How is the Schrödinguer equation actually solved? Three different methods to address the Quantum Harmonic Oscillator problem

Abstract

Quantum chemistry is a central subject in Chemistry degree because it provides ultimate answers to explain reactivity, structural, stability and spectroscopy of atoms molecules and solids. However, to derive practical conclusions, one need to be familiar with several specific mathematical concepts and techniques. Undergraduate courses on Quantum Chemistry often omit much of this mathematical background in order to highlight the physical concepts, as doing otherwise would likely confuse the majority of students. Who would “not see the forest because of the leaves”. As a result, the solutions of the Schrödinguer equation are usually provided right after presenting the Hamiltonian. Obviously, a student with interest in the matter realizes he is missing an important step, for he is then unable to obtain solutions autonomously. The goal of this work is to provide an introductory view on some of the mathematical tools used in Quantum Chemistry to obtain eigenvalues and eigenstates of the time-independent Schrödinguer equation.
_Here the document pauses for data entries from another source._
Task: estimate the PBEsol on HSE06 bands + SOC result for GeMgN2 in P3m1, #156 (+1.5% equibiaxial strain in (0001)) (remark: doubtful).
Answer: mean μe in the strained plane at room temperature 562.1 cm²/(V s)

Task: estimate the PBEsol on HSE06 bands + SOC result for wurtzite CSi (+3% equibiaxial strain in (0001)) (remark: doubtful).
Answer: mean μe in the strained plane at room temperature 780.9 cm²/(V s), isotropically averaged hole mobility (T = 300 K) 479.1 cm²/(V s), average hole drift mobility in the plane of strain at room temperature 214.9 cm²/(V s) and component of the hole mobility tensor normal to the strained plane at room temperature 1007 cm²/(V s)
When unstrained CSi (4-layer polytype, P63mc) is measured, the electron mobility is 900 cm²/(V s) (300 K, handbook's upper value for pure samples). When unstrained CSi (4H, P63mc) is measured, the hole mobility is 115 cm²/(V s) (298 K).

Calculations on Zn$_2$SeS [P$\bar{4}$m2] with revPBE (remark: doubtful: it includes the strain energy of another functional's geometry) yield an enthalpy of mixing ΔH$_{mix}$ from the F$\bar{4}$3m end members ZnS and ZnSe of 10.21 meV per atom.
DFT results

MnCo2Sn in Fm-3m, +3% uniaxial strain along [110], other dimensions held by DFT (r2SCAN) (remark: without LO-TO splitting) -> ω_max(Γ) 248 1/cm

DFT results

Hg$_5$CdTe$_6$ (P31m) | vdW-DF-cx (remark: doubtful: it includes the strain energy of another functional's geometry) | mixing energy relative to HgTe and CdTe in the P63mc structure 2.006 meV atom⁻¹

Namely, we study polynomial method, the factorization method and the method of finite differences. All three techniques are applied to solve the Quantum Harmonic oscillator problem. We purpose fully fully choose this problem because it is pervasive in most areas of Physical Chemistry, and susceptible of being solved through any of the techniques, which will allow us to draw comparisons and conclusions in the end.